Step into Yester-year at the Pindaya Caves
The Pindaya caves are located in the Shan state of Myanmar, just outside the town of Pindaya and near Inle Lake. The drive to the caves from the local Heho airport takes about an hour and a half.
Once you arrive at the entrance to the site, you’ll take a glass-walled elevator up to the level of the southern cave. The elevator provides you with a panoramic view over the town of Pindaya and nearby Inle Lake.
Near the entrance to the cave you’ll come across the Shwe U Min Pagoda. Near the Pagoda is a large bronze bell which has a casting date of 1842 stamped into it.
There are actually three caves in the limestone ridge above the town of Pindaya, however only the most southern cave is open to the public. The cave is considered a shrine, so you’ll have to remove your shoes to enter it. Although, in most of the cave the floors are tiled or lined.

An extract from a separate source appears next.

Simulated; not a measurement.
{"formula": "Ba3P3N7", "space_group": "P2/c", "property": "electric field gradients and quadrupole couplings", "method": {"name": "r²SCAN", "program": "dft", "known_error": "In our tests on 74 crystals, 83 quadrupole couplings of various elements lay typically 10% from the measured ones, and within 25% four times in five, though small ones can be far off."}, "notes": ["The gradients are for atoms at rest. Vzz is the tensor's principal value of largest size. A coupling is the size of eQVzz/h, for the isotope's tabulated quadrupole moment Q (Stone, IAEA, INDC(NDS)-0833, 2021). A site's number counts its element's sites in the structure's order.", "The remaining notes are on the crystal's structure and ground state.", "The gap in r²SCAN is typically 20 to 30% too narrow, by our tests."], "caution": "Some of these results are doubtful; see the notes after them.", "structure": {"cell": {"a": 7.162, "b": 7.83, "c": 7.214, "beta": 104.29}, "sites": [["Ba", "2e", 0, 0.0386, 0.25], ["Ba", "4g", 0.2387, 0.394, 0.9589], ["P", "2f", 0.5, 0.1202, 0.25], ["P", "4g", 0.3332, 0.2017, 0.577], ["N", "2f", 0.5, 0.7082, 0.25], ["N", "4g", 0.1244, 0.2772, 0.5696], ["N", "4g", 0.3342, 0.0075, 0.1059], ["N", "4g", 0.3899, 0.2509, 0.3693]], "relaxed_in": "r²SCAN", "starting_structure": "a guess, made by putting other elements into another crystal's structure, and relaxing or resizing it with learned potentials"}, "values": {"sites": {"Ba1": {"Vzz_1e21_V_per_m2": -6.74, "asymmetry": 0.99, "isotope": "137Ba", "quadrupole_coupling_size_MHz": 38.5, "highest_NQR_line_MHz": 22.1}, "Ba2": {"Vzz_1e21_V_per_m2": -11.2, "asymmetry": 0.99, "isotope": "137Ba", "quadrupole_coupling_size_MHz": 63.9, "highest_NQR_line_MHz": 36.8}, "P1": {"Vzz_1e21_V_per_m2": 0.74, "asymmetry": 0.63}, "P2": {"Vzz_1e21_V_per_m2": -4.74, "asymmetry": 0.19}, "N1": {"Vzz_1e21_V_per_m2": 5.03, "asymmetry": 0.68, "Vzz_axis": "at 25° to its shortest bond (to P)", "isotope": "14N", "quadrupole_coupling_size_MHz": 2.48, "highest_NQR_line_MHz": 2.28}, "N2": {"Vzz_1e21_V_per_m2": 2.33, "asymmetry": 0.32, "Vzz_axis": "towards a neighbouring P", "isotope": "14N", "quadrupole_coupling_size_MHz": 1.15, "highest_NQR_line_MHz": 0.956}, "N3": {"Vzz_1e21_V_per_m2": 5.06, "asymmetry": 0.86, "Vzz_axis": "at 25° to its shortest bond (to P)", "isotope": "14N", "quadrupole_coupling_size_MHz": 2.5, "highest_NQR_line_MHz": 2.41}, "N4": {"Vzz_1e21_V_per_m2": 5.09, "asymmetry": 0.49, "Vzz_axis": "at 27° to its shortest bond (to P)", "isotope": "14N", "quadrupole_coupling_size_MHz": 2.52, "highest_NQR_line_MHz": 2.19}}}, "ground_state": {"method": "r²SCAN", "program": "dft", "energy_above_hull_meV_per_atom": 0, "magnetic_order": "none"}, "notes_on_the_results": {"notes": ["By Löwdin's projections, N1's p orbital along the axis of Vzz holds 1.31 electrons, and the two across it 1.58 each on average; N3's p orbital along the axis of Vzz holds 1.31 electrons, and the two across it 1.59 each on average; N4's p orbital along the axis of Vzz holds 1.29 electrons, and the two across it 1.58 each on average. These counts move charge from anions to cations, so they compare only between sites with like neighbours, and to about 0.03 electron. In our tests such counts followed large changes of a gradient, but not always those of about 10%.", "Where the asymmetry is near 1, Vzz's sign and axis say little."]}, "run_times": {"this_property": ["r²SCAN single point with electric field gradients (26 atoms, 120 k-points): 11 s on 16 vCPUs (AMD EPYC).", "r²SCAN single point (26 atoms, 120 k-points): 15 s on 16 vCPUs (AMD EPYC).", "Together these used 6.9 vCPU-minutes."]}}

Over 8,000 Pieces of Artwork
Once you’ve entered the cave be prepared to be stunned by what you see. Probably the most remarkable aspect of the cave is not the cave itself, but the sheer volume and different styles of Buddhist artwork it contains.
Estimates of the total amount of this artwork vary between 8,000 and 9,000 pieces and it is still growing. Pieces are still being added to the collection to this day.
The design and styles of the artwork have evolved over the centuries and the cave is a treasure trove for art historians interested in Burmese art. The oldest statue is said to date from the year 1773.
The Cave as an Art Gallery
The cave itself extends for about 150 meters into the limestone ridge and contains many galleries and rooms. Some of these rooms are little more than crawlspaces that you have to squeeze yourself into. These small rooms are often utilized by Buddhist worshippers as a place to meditate.
The caves can be seen in about an hour and are a short drive from the town of Pindaya. There is also a covered walkway that extends all the way from the town if you’re in the mood for a walk.
The site is open only in the daylight hours and there is an entrance fee of US $3.